— Description of the task —
Use the passage on R data structures to answer these questions.
(a) Which function combines a list of items into a vector?
(b) Which operator creates a vector with numerical values in a sequence?
(c) What is the name of the vector that holds logical values?

— Selected passage —
_ _ _ _
- 2180
- 2024/07/13 - 10:24
- 14 بازدید
1-3R-programming-language-training-course-By-Babak-Babaabasi (2)R Data Structures: R’s basic data structures include the vector, list, matrix, data frame, and factors. Vectors A vector is simply a list of items that are of the same type. To combine the list of items to a vector, use the c() function and separate the items by a comma. In the example below, we create a vector variable called fruits, that combine strings: # Vector of strings fruits = c(“banana”, “apple”, “orange”) # Print[…]
1-3R-programming-language-training-course-By-Babak-Babaabasi
(2)R Data Structures:
R’s basic data structures include the vector, list, matrix, data frame, and factors.
Vectors
A vector is simply a list of items that are of the same type.
To combine the list of items to a vector, use the c() function and separate the items by a comma.
In the example below, we create a vector variable called fruits, that combine strings:
# Vector of strings
fruits = c(“banana”, “apple”, “orange”)
# Print fruits
fruits
In this example, we create a vector that combines numerical values:
# Vector of numerical values
numbers = c(1, 2, 3)
# Print numbers
numbers
To create a vector with numerical values in a sequence, use the : operator:
# Vector with numerical values in a sequence
numbers = 1:10
numbers
You can also create numerical values with decimals in a sequence, but note that if the last element does not belong to the sequence, it is not used:
# Vector with numerical decimals in a sequence
numbers1 <- 1.5:6.5
numbers1
# Vector with numerical decimals in a sequence where the last element is not used
numbers2 <- 1.5:6.3
numbers2
In the example below, we create a vector of logical values:
log_values <- c(TRUE, FALSE, TRUE, FALSE)
_ _ _ _
— Exercise data —

Simulation summary

Compound  System  Functional  Remark  Lattice thermal conductivity κ$_{L}$ at 300 K including only the force-constant perturbation of the defect [W m-1 K-1]
β-SiC  Ni-for-Si substitution (Ni$_\text{Si}$), defect density 1e20 cm-3, -1 charge state, 3 unpaired spins, electron-phonon scattering not included  PBEsol (partly with r2SCAN force constants) + T-matrix and Boltzmann transport  the same calculation in r2SCAN missed its lab check on dopants that give free carriers; the defect's scattering is probably a little low; leaves out scattering by the defect's spin or reorientation; may not be converged in the phonon mesh; from a small supercell, whose images affect the defect strongly  324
Simulation summary

1. near-interface dangling-bond defect on a Si atom bonded to three other Si atoms, in La-doped HfO₂/SiO₂ on (001) silicon, d = 0.7 Å into Si, interface 1: upper Si(001)/SiO₂: r²SCAN (remark: one site in one model; shallow levels aren't counted) stable charge with the Fermi level at the VBM of Si 0.00 e, stable charge with the Fermi level at the CBM of Si -1 e
2. interstitial H near the SiO₂/Si(111) interface, 2.5 Å into Si, measured from interface 2, 2 Si bonds (q = +1), 1 Si bonds (q = -1): r²SCAN (remark: one site in one model; shallow levels aren't counted) stable charge with the Fermi level at the VBM of Si 1 e, stable charge with the Fermi level at the CBM of Si -1 e
3. interstitial H near the interface of Si4O5N2 on Si(001), 1.3 Å into the Si from interface 1, bonded to 1 Si at charge +1, bonded to 1 Si at charge -1: HISS (remark: one site in one model; shallow levels aren't counted; includes a wider rearrangement of the stack; its depth differs with its charge) stable charge with the Fermi level at the VBM of Si 1 e, stable charge with the Fermi level at the CBM of Si -1 e
4. interstitial H near the interface of Si3N4 on Si(001), 1.5 Å into the amorphous Si3N4 from interface 1, bonded to 1 N at charge +1, bonded to 1 Si at charge -1: HISS (remark: one site in one model; shallow levels aren't counted) stable charge with the Fermi level at the VBM of Si 1 e, stable charge with the Fermi level at the CBM of Si -1 e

According to GGA-PBEsol, ordered Sn0.75Si0.25O2 in P3 has an effective mass of electrons of 0.48 m_e.
At the DFT-LDA level, Sb6SeSn3Te11 in Cm (remark: doubtful: the gap is so narrow that the bands may be inverted) shows an effective mass of electrons of 0.13 m_e.
According to r²SCAN+rVV10, La2CoAlO6 in R-3 has an effective mass of electrons of 1.28 m_e.
According to r²SCAN+D3(BJ), InGaAl2Se6 in Cm has an effective mass of electrons of 0.21 m_e.
At the OFR2 level, K2Rb3AuO2Te in Pmm2 (remark: doubtful) shows an effective mass of electrons of 0.98 m_e.
At the GGA-PBEsol level, ordered CuAlSeTe0.5S0.5 in P1 shows an effective mass of electrons of 0.15 m_e.
At the GGA-PBEsol level, Mg3S2Te in Cm shows an effective mass of electrons of 0.23 m_e.
According to GGA-PBEsol, Ga2N7Sc5 in C2/m has an effective mass of electrons of 0.40 m_e.
At the DFT-LDA level, a freestanding sheet of BrOSc in Pmmn (1L) shows an effective mass of electrons of 1.01 m_e.
At the r²SCAN level, AsB5P2Sb2 in R3m shows an effective mass of electrons of 0.30 m_e.
At the GGA-PBEsol level, AgCl6CoRb2 in P-3m1 shows an effective mass of electrons of 1.74 m_e.
At the PBEsol+D3(BJ) level, ClHORb2 in P21/m shows an effective mass of electrons of 0.43 m_e.
According to GGA-PBEsol, Li3O4P in I-42m has an effective mass of electrons of 0.61 m_e.
According to LAK, Na2LiRhH6 in Fm-3m has an effective mass of electrons of 0.74 m_e.
At the r²SCAN+rVV10 level, AtNTh in P4/nmm shows an effective mass of electrons of 0.76 m_e.
At the DFT-LDA level, ordered SnS1.2Se0.8 in C2/m (remark: doubtful: the k-points may have missed a band edge, or a crossing of bands) shows an effective mass of electrons of 0.38 m_e.
According to rVV10, a sheet of AgC4N3 in Ima2 (1 layer) has an effective mass of electrons of 2.58 m_e.
According to r²SCAN, Cu2LiS4Ta in P-42m has an effective mass of electrons of 1.09 m_e.
According to HISS, NNbO3Zr in P21 (remark: doubtful) has an effective mass of electrons of 2.56 m_e.
At the rVV10 level, a sheet of MnS2O6F2 in P-3 (2 layers) (remark: doubtful) shows an effective mass of electrons of 7.25 m_e.
At the r²SCAN+D3(BJ) level, LiNaO4Se in I-4 shows an effective mass of electrons of 0.64 m_e.
According to mBJ, ordered Ba0.5Ca0.5Y2O4 in F-43m has an effective mass of electrons of 0.87 m_e.
At the GGA-PBEsol level, I4K2Te in I4/mmm shows an effective mass of electrons of 0.42 m_e.
At the r²SCAN level, Sb2GeO5 in Cmc21 shows an effective mass of electrons of 0.86 m_e.
At the GGA-PBEsol level, BiCa4O14Sb3 in C2/m shows an effective mass of electrons of 0.33 m_e.
At the rVV10 level, ISi2Te2 in P-1 shows an effective mass of electrons of 0.58 m_e.
At the PBEsol+D3 level, AgAs2Au2K3 in C2/m shows an effective mass of electrons of 0.16 m_e.
At the rev-vdW-DF2 level, a sheet of Hf2ZrSnS8 in Pm (2 layers) shows an effective mass of electrons of 0.31 m_e.
According to GGA-PBEsol, Br3ClFr3K in Amm2 has an effective mass of electrons of 0.34 m_e.
At the r²SCAN level, RbK3C4O4 in Amm2 shows an effective mass of electrons of 0.66 m_e.
According to GGA-PBEsol, AlIrLiTa in F-43m has an effective mass of electrons of 0.32 m_e.
At the TPSS level, IrPTe in Pmn21 shows an effective mass of electrons of 0.48 m_e.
Simulation summary

Formula, Case, Method, Remark, Result
isolated slab with 5 metal-atom layers built from bulk ferroelectric Pca21 ZrO2 in the (111) orientation, "bulk polarization along c, 1×2 supercell, OH⁻ on the positive termination and H⁺ on the negative one, each at a coverage of 1 per 92 Å² cell", r²SCAN+rVV10, not checked against measurements, mean M–(μ_2-O) bond distance on the face with negative bound charge 2.00 Å; mean net atomic charge from Bader analysis for oxygen bonded to 2 cations on the face at the negative end of the polarisation -1.26 e; mean M–(μ_3-O) bond distance on the face with negative bound charge 2.15 Å; mean net atomic charge from Bader analysis for oxygen bonded to 3 cations on the face at the negative end of the polarisation -1.34 e; mean M–(μ_4-O) bond distance on the face with negative bound charge 2.20 Å; mean net atomic charge from Bader analysis for oxygen bonded to 4 cations on the face at the negative end of the polarisation -1.34 e
vacuum-separated HfO2 (100) slab containing 6 cation planes and constructed from the antipolar orthorhombic structure (space group Pbca), "Miller indices referred to a 10.0 × 5.2 × 5.0 Å cell, under +3% biaxial strain, clean surfaces", r²SCAN+rVV10, not checked against measurements; it may have no barrier to the lower form; only metastable, mean cation–O bond length for 2-coordinate O at the surface 1.97 Å; average net atomic charge (Bader) of surface oxygen with 2 cation neighbors -1.21 e; mean cation–O bond length for 4-coordinate O at the surface 2.25 Å; average net atomic charge (Bader) of surface oxygen with 4 cation neighbors -1.37 e
isolated slab with 8 metal-atom layers built from bulk ferroelectric Pca21 Hf0.5Zr0.5O2 in the (011) orientation, "1 H2O adsorbed for every 37 Å² of each face, alternately stacked Hf and Zr planes, polar direction parallel to c", r²SCAN+rVV10, not checked against measurements; it may have no barrier to the lower form; only metastable, mean M–(μ_2-O) bond distance on the face with negative bound charge 2.03 Å; mean net atomic charge from Bader analysis for oxygen bonded to 2 cations on the face at the negative end of the polarisation -1.27 e; mean M–(μ_3-O) bond distance on the face with negative bound charge 2.09 Å; mean net atomic charge from Bader analysis for oxygen bonded to 3 cations on the face at the negative end of the polarisation -1.30 e; average cation–OH bond length for 1-fold coordinated OH on the negative polar surface 1.95 Å; mean net charge from Bader analysis of OH with 1 cation neighbour on the polarisation's negative face -0.62 e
Mo((CH3)3CN)2(N(CH3)2)2 adsorbed on Mo(111) by rev-vdW-DF2 (remark: some starts fell apart, so it may be short-lived) → change in zero-point vibrational energy (ZPVE) upon adsorption -0.03 eV, Bader charge on the adsorbate (net) -2.03 e, work function change upon adsorption at one adsorbate per 1.55 nm² -1.17 eV, highest harmonic wavenumber of the adsorbate 3104 cm⁻¹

Simulation summary

With r2SCAN+U, we obtain for ZnMn(SeO₄)₂ (I-4m2, no. 119) a formation energy of -1.1 eV per atom.
With r²SCAN, we obtain for BaSrMgTeO6 (F-43m) a formation energy of -2.5 eV per atom.
With r²SCAN, we obtain for Ca₃Cu₂O₅ (Immm, no. 71) a formation energy of -2.3 eV per atom.
When AgSbS2 (phase not stated) is measured, the formation enthalpy is -103 kJ/mol, or -0.267 eV/atom (298 K, EMF). Calculations on AgSbS₂ (Pnma, no. 62) with r2SCAN+rVV10 yield a formation energy of -0.2 eV per atom.
With r2SCAN+rVV10, we obtain for Tl₂ZrS₃ (P2₁/m, no. 11) a formation energy of -1.2 eV per atom.
Calculations on PaAs₂ (P4/nmm, no. 129) with r²SCAN yield a formation energy of -1.1 eV per atom.
Calculations on NiCrTiS₄ (Imma, no. 74) with r²SCAN yield a formation energy of -1.1 eV per atom.
Calculations on Mo3Te4 (R-3) with r²SCAN yield a formation energy of -0.3 eV per atom.
With r²SCAN, we obtain for Ba₃(BO₃)(PO₄) (P6₃mc, no. 186) a formation energy of -3.1 eV per atom.
With r²SCAN, we obtain for C12A7 electride (Ca₆Al₇O₁₆) a formation energy of -3.3 eV per atom.
With r2SCAN+U, we obtain for Sr₄Mn₃Ge₃O₁₅ (P6₃/m, no. 176) a formation energy of -2.5 eV per atom.
Experimentally, LaSb (Fm-3m) has a formation enthalpy of -261.1 kJ/mol (300 K, direct-reaction isoperibol calorimetry). Calculations on rock-salt LaSb (Fm-3m, no. 225) with r2SCAN+rVV10 yield a formation energy of -1.5 eV per atom.
With r2SCAN+U, we obtain for Mg₂MnO₂(BO₃) (Pbam, no. 55) a formation energy of -2.7 eV per atom.
With r²SCAN, we obtain for BaAl₂Si₃O₄N₄ (Cmc2₁, no. 36) a formation energy of -2.3 eV per atom.
Calculations on ordered Hf₀.₅Zr₀.₅S₃ (Pm, no. 6) with r2SCAN+rVV10 yield a formation energy of -1.4 eV per atom.
With r2SCAN+U, we obtain for Fe(TeO3)F (P21/c) a formation energy of -1.7 eV per atom.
_ _ _ _
— Answer for this exercise —
(a) The c() function.
(b) The : operator.
(c) log_values